This suicide mission, once known as nuclear madness – blast, shock and radioactive fallout would attack our own forces, allies and population – was described as long ago as 1985 in the Washington Quarterly which warned, "The climatic consequence of such a conflict would appear to afford no sanctuary…. A superpower could not isolate itself from the effects of its own weapons."
What the President Could Do Now
The use of nuclear weapons is legally prohibited because their effects are indiscriminate and uncontrollable, because radiation is a poison explicitly forbidden under all circumstances by the Hague Regulations and because their radiation-induced mutagenic and multigenerational effects long outlast the end of hostilities in violation of the Geneva Conventions.
Even Cold War architect and former Reagan administration National Security Advisor Paul Nitze writing in The New York Times has said, "I see no compelling reason why we should not unilaterally get rid of our nuclear weapons. To maintain them … adds nothing to our security.

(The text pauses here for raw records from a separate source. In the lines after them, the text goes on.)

Simulation summary

Co6NbTa6(10-11) surface [R-3m, No. 166], thickness t = 8.4 Å by HSEsol => calculated bandgap energy 0.00 eV
ZnMgBe2Ge4N8 [Pm, No. 6] by PBE0 => calculated bandgap energy 3.81 eV
Mn5CuS8 [F-43m, No. 216], V_S^{0} (next to 1 Cu and 3 Mn), 28-atom simulation cell, with respect to the elemental phases by hybrid DFT (HSE06) (remark: doubtful: it includes the strain energy of another functional's geometry) => E_f 0.87 eV
Rb3O4F(100) surface [I4/mmm, No. 139], thickness t = 8.1 Å by DFT-LDA => work function 3.72 eV
In8Te3Se2S3 [Cm, No. 8], V_Se^{0} (site 1 of 2), 48-atom simulation cell, with respect to the elemental phases by DFT (PBEsol) => E_f 0.98 eV
NiCN2 [Cmcm, No. 63], C_Ni^{0}, cell size N_atoms = 32 by B3LYP (remark: doubtful: the run may have ended in a false, metastable or unconverged electronic or spin state) => calculated largest energy gap near the Fermi level 1.897 eV, calculated HOMO-LUMO gap 1.897 eV, total spin moment per cell 0.000 μB
Be4Li3NaSb4 [I4mm, No. 107] by DFT (r2SCAN) => average electron effective mass 0.32 m_e
ScCu2Al [Fm-3m], W substituting for Sc, 1 in 8 by DFT (r2SCAN) => energy of substitution 2.33 eV
Al2Ga2InN5(110) surface [I4mm, No. 107], thickness t = 8.6 Å by r²SCAN+SOC (remark: doubtful: it includes the strain energy of another functional's geometry) => surface energy per unit area 0.79 J/m2
GaB2As2Sb(100) surface [Imm2, No. 44], thickness t = 5.3 Å by DFT (PBEsol) => electronic DOS in a window of about ±0.2 eV centered on the Fermi energy 0.195 states/eV per atom
GeP, As_P in a sheet, 1 of 18 replaced by hybrid DFT (HSE06) => CBM depth below vacuum 4.05 eV
MgZnPb4Sn2Se4S4 [Pm] by AM05 => average electron effective mass 0.25 m_e
TiTaCoRuAl4 [Pmm2] by vdW-DF (remark: doubtful: it includes the strain energy of another functional's geometry) => E_mix (ref. TiTaCo2Al4 and TiTaRu2Al4, both P4mm) 1.464 meV per atom
RbO2 [C2/c], (010) surface, 6.8 Å film by DFT (r2SCAN) => work function 3.61 eV
Al6CuNiPt2 [Cm, No. 8], Zn_Pt (next to 8 Al, 2 Cu and 1 Pt), 1 of 6 replaced by DFT (r2SCAN) => electronic DOS in a window of about ±0.4 eV centered on the Fermi energy 0.195 states/eV per atom
ZnAgRhY3Mg3 [P-6, No. 174] by TM => electronic DOS in a window of about ±0.4 eV centered on the Fermi energy 0.727 states/eV per atom
IrMgP [Pnma, No. 62], Zn_Mg, 1 of 8 replaced by rMS-RPBEl (remark: doubtful: it includes the strain energy of another functional's geometry) => energy of substitution 1.33 eV
Cu3NiCo3(100) surface [I4mm, No. 107], thickness t = 6.2 Å by DFT (r2SCAN) => surface energy per unit area 2.21 J/m2
CuCo(11-20) surface [R-3m, No. 166], thickness t = 5.0 Å by DFT (PBEsol) (remark: doubtful) => near-EF spin polarization -53.51 %
TaTiBa2O6 [Fm-3m, No. 225], W_Ta, 1 of 4 replaced by WC => electronic DOS in a window of about ±0.4 eV centered on the Fermi energy 0.236 states/eV per atom
LaCo4B [P6/mmm], Ba substituting for La (20-fold site), 1 in 6 by hybrid DFT (HSE06) (remark: doubtful: the cells may be in different spin or electronic states, so their differences needn't come from the stated change) => electronic DOS in a window of about ±0.4 eV centered on the Fermi energy 0.407 states/eV per atom, near-EF spin polarization -26.68 %, total spin moment per cell 30.94 μB, largest atomic spin magnetic moment 1.952 μB
AgAl [P4/mmm], (100) surface, 7.1 Å film by vdW-DF (remark: doubtful: it includes the strain energy of another functional's geometry) => surface energy per unit area 0.85 J/m2
La4H11F [Cm, No. 8] by DFT (PBEsol) => calculated bandgap energy 1.03 eV
Sn5BaTe6 [C2/m, No. 12], V_Te^{0} (site 2 of 2), 36-atom simulation cell, with respect to the elemental phases by DFT (r2SCAN) (remark: doubtful) => E_f 1.73 eV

I can think of no circumstances under which it would be wise for the United States to use nuclear weapons, even in retaliation for their prior use against us…."
If the President Obama were genuinely interested in pursuing general nuclear disarmament, he could immediately undertake six independent actions that would illustrate his good faith:
1. Take all nuclear weapons off hair-trigger "alert" status, ending the threatening, accident-prone policy of "launch-on-warning";
2. Declare a nuclear "no first use" policy similar to that of China;
3. Announce a blanket refusal to attack non-nuclear states with nuclear weapons;
4. Withdraw all 200-400 US nuclear weapons from Europe;
5. Separate nuclear warheads from delivery vehicles, increasing the time needed to prepare any use of the weapons;
6. Halt the production of fissile materials nationwide.